Gather all lines in the records below that include the word "Experimentally".

*** Records shown ***

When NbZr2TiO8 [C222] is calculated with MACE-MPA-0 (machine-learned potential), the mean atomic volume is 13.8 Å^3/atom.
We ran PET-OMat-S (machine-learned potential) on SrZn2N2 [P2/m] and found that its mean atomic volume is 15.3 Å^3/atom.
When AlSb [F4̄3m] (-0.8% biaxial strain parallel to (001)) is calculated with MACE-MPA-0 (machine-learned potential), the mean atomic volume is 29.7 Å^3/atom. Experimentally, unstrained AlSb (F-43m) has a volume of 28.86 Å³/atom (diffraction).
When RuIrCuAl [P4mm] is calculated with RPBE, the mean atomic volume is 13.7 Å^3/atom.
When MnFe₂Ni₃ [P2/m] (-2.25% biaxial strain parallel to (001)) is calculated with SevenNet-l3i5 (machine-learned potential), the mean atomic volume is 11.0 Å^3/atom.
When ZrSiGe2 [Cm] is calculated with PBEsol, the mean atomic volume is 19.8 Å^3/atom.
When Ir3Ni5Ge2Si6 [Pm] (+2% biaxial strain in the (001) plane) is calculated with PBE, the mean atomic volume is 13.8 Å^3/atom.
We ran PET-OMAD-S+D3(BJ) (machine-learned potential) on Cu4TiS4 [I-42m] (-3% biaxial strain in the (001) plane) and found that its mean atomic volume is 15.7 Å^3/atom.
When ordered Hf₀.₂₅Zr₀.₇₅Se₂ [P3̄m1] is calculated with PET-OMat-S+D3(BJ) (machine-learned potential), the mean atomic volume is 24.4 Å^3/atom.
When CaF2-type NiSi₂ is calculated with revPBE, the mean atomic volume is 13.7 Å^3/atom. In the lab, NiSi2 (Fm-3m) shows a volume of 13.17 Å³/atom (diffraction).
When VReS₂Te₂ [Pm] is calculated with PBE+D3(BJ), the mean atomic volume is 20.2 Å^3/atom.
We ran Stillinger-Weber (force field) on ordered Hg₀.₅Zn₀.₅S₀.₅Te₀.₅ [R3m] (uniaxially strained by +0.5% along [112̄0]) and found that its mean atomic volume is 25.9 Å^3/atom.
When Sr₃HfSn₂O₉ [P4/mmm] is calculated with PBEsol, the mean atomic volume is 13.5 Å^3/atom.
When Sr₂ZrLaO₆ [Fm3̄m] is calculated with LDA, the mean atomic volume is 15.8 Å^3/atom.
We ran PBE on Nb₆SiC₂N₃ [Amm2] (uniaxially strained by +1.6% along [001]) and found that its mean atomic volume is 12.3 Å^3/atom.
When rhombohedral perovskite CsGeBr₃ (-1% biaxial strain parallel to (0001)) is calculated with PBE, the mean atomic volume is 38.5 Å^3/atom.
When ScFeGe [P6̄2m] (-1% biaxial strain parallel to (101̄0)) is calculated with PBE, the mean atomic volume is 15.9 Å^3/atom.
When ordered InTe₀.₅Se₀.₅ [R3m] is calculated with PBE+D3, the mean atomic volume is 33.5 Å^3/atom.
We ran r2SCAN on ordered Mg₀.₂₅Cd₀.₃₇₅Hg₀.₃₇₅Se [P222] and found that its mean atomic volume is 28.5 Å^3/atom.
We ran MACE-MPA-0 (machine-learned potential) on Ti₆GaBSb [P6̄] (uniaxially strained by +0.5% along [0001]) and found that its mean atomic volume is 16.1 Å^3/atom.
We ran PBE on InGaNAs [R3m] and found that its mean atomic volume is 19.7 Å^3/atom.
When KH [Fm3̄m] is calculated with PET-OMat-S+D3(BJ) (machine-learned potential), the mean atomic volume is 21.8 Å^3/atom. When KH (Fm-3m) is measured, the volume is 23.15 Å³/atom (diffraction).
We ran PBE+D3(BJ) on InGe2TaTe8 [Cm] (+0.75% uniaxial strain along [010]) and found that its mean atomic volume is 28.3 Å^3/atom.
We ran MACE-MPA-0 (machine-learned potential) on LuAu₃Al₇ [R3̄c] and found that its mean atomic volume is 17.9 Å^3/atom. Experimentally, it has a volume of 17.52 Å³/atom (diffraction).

*** End of Records shown ***

= Answer for this exercise =
When AlSb [F4̄3m] (-0.8% biaxial strain parallel to (001)) is calculated with MACE-MPA-0 (machine-learned potential), the mean atomic volume is 29.7 Å^3/atom. Experimentally, unstrained AlSb (F-43m) has a volume of 28.86 Å³/atom (diffraction).
We ran MACE-MPA-0 (machine-learned potential) on LuAu₃Al₇ [R3̄c] and found that its mean atomic volume is 17.9 Å^3/atom. Experimentally, it has a volume of 17.52 Å³/atom (diffraction).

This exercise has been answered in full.